__Work order__
In one to three sentences, explain how, according to the extract below on love and closeness to God, people come closer to God through hurt even though they did not set out to be hurt for that purpose.

*** Opening Selected extract ***

Nothing draws us closer to God like the hurt that comes from relationship. Love exposes the soul to human extremes, pleasures, and hurts that only love can.
 
If you’ve loved and lost — to win, had to sacrifice a relationship for your greatness, or had to surrender your will to God’s will and let someone go, you’ve had to walk in a closeness with God that does not compare to most other situations.
 
Don’t get me wrong, we don’t start out with the plan or the intent to be hurt just so that we can get closer to God.  No, emotional heart attacks push us into God’s Emergency Room — bleeding, bruised and broken.
 
One of the divine lessons that love will continue to teach us, until we learn it, is that we are not love.  Repeat, we are not love.  God is love (1 John 4:8).  When we’re loving on purpose with whom God planned for us, God is loving through us for them. The bible says it this way, “For it is God who is at work in you, both to will and to work for His good pleasure” (Philippians 2:13).

*** Closing Selected extract ***
*** Opening Provided data ***

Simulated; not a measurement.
{"formula": "CaAlSiN3", "space_group": "Cc", "property": "an insulator's band gap by Slater's half-occupation idea, a semilocal stand-in for GW", "method": {"name": "the DFT-1/2 method, starting from the crystal as relaxed in r²SCAN", "program": "VASP 6.6.1; Quantum ESPRESSO 7.5 for the free atoms' tabulated potentials", "run_in": "PBEsol-1/2", "in_general": "Ferreira, Marques and Teles's method (2008) adds to PBEsol the change in an atom's potential on losing half an electron, cut off to give the widest gap. It is self-consistent, without spin–orbit coupling. Against Tran and Blaha's measured gaps (2017), ours average 0.3 eV too wide for 32 semiconductors (at worst 1.0), and too narrow for five wide-gap oxides (0.5), seven wide-gap halides (1.0), and copper(I) oxide and halides (0.9). Quantum ESPRESSO's atomic code gives that change in the potential, and VASP the levels. Our own scripts trim the change, add it to the PAW data, choose the shells and radii, and find the band edges.", "caveats": ["Its base functional and its rule for d shells were kept here partly because the alternatives overshot measured gaps further, and this crystal may have been among those compared.", "Al and Si are usually mixed on one site. Here they are ordered, in Cc."]}, "structure": {"cell": {"a": 9.85, "b": 5.648, "c": 5.041, "beta": 90.12}, "sites": [["Ca", "4a", 0, 0.1874, 0], ["Al", "4a", 0.1765, 0.3407, 0.4675], ["Si", "4a", 0.3278, 0.1569, 0.9725], ["N", "4a", -0.0051, 0.2535, 0.5072], ["N", "4a", 0.2164, 0.3604, 0.1046], ["N", "4a", 0.2921, 0.1157, 0.6307]], "relaxed_in": "r²SCAN", "starting_structure": "a guess, made by putting its elements into the structure of NaSi2N3 from the Materials Project"}, "values": {"band_gap_in_PBEsol-1/2_in_eV": 5.68, "excess_of_the_least_direct_gap_over_the_band_gap_in_PBEsol-1/2_in_eV": 0}, "notes_on_the_results": {"notes": ["Band gap in PBEsol-1/2, by VASP, on the structure that r²SCAN gave: 5.68 eV, direct, at Γ.", "In plain PBEsol, the valence top's projection on the atoms' orbitals is 88% N p. Half an electron was taken from N 2p.", "The radius was scanned on a coarser k-mesh, where plain PBEsol gives a gap of 3.27 eV. With N 2p's potential cut off at 1.55, 1.82 and 2.13 Å, the gap is 5.56, 5.65 and 4.96 eV, so 1.71 Å was taken, at the peak of a curve through those.", "With the correction, the projection is 91% N p at the valence top, and 81% Ca d at the conduction bottom.", "Band gap in r²SCAN itself, by our DFT code in the ground state: 3.82 eV, indirect, from a point near k = (0, 0, 0.17) to Γ. Here k is in the reciprocal axes of the conventional cell."]}, "run_times": {"this_calculation": ["VASP, PBEsol-1/2 ground state and band-edge search, with the coarser runs that choose the correction (12 atoms, 72 k-points): 81 s on 16 vCPUs (Intel Xeon)."]}}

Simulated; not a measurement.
{"formula": "NiZrSnSe3", "space_group": "Cmcm", "property": "band gap", "method": {"name": "HSE06, without phonons or spin–orbit coupling, but for the values that name the coupling", "program": "dft", "known_error": "In our tests HSE06 closed several narrow gaps, of up to 0.3 eV, and an optical one of 0.75 eV. A zero can also be false where the real crystal has a lower symmetry."}, "notes": ["The calculation keeps the crystal's symmetry, so it could miss a gap that needs orbitals or charges to order, or atoms to pair."], "caution": "The crystal's structure or ground state is in some doubt; see the notes after the results.", "structure": {"cell": {"a": 3.736, "b": 13.976, "c": 10.132}, "sites": [["Ni", "4c", 0, 0.4416, 0.25], ["Zr", "4a", 0, 0, 0], ["Sn", "4c", 0, 0.7992, 0.25], ["Se", "4c", 0, 0.0584, 0.25], ["Se", "8f", 0, 0.3624, 0.039]], "relaxed_in": "r²SCAN+rVV10", "starting_structure": "a calculated one from the Alexandria database"}, "values": {"band_gap_eV": 0.0, "band_gap_with_spin_orbit_eV": 0.0}, "ground_state": {"method": "r²SCAN+rVV10", "program": "dft", "energy_above_hull_meV_per_atom": 89, "band_gap_eV": 0.0, "band_gap_with_spin_orbit_eV": 0.0, "magnetic_order": "none"}, "notes_on_the_results": {"notes": ["The bands touch, cross or nearly do, so any gap is under 0.05 eV.", "The band edges aren't followed once the gap has closed, so how far the bands overlap or have crossed is unknown.", "When HSE06 is made self-consistent with spin–orbit coupling, any gap is still under 0.05 eV.", "The remaining notes are on the crystal's structure and ground state.", "The ground state's bands, in r²SCAN+rVV10, touch or overlap only slightly, and that functional can close a real gap."]}, "run_times": {"this_property": ["HSE06 single point with band energies (12 atoms, 81 k-points, bands at 13 k-points): 37 s on 16 vCPUs (AMD EPYC).", "HSE06 single point (12 atoms, 81 k-points): 29 s on 16 vCPUs (Intel Xeon).", "HSE06+SOC single point with band energies (12 atoms, 81 k-points, bands at 3 k-points): 7.0 min on 32 vCPUs (Intel Xeon).", "Together these used 4.1 vCPU-hours."]}}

*** Closing Provided data ***

__Result of the task__
Emotional heart attacks push people into what the extract calls "God's Emergency Room", where they arrive bleeding, bruised and broken. The closeness therefore comes from being driven to God by the hurt, not from a plan or intent to be hurt.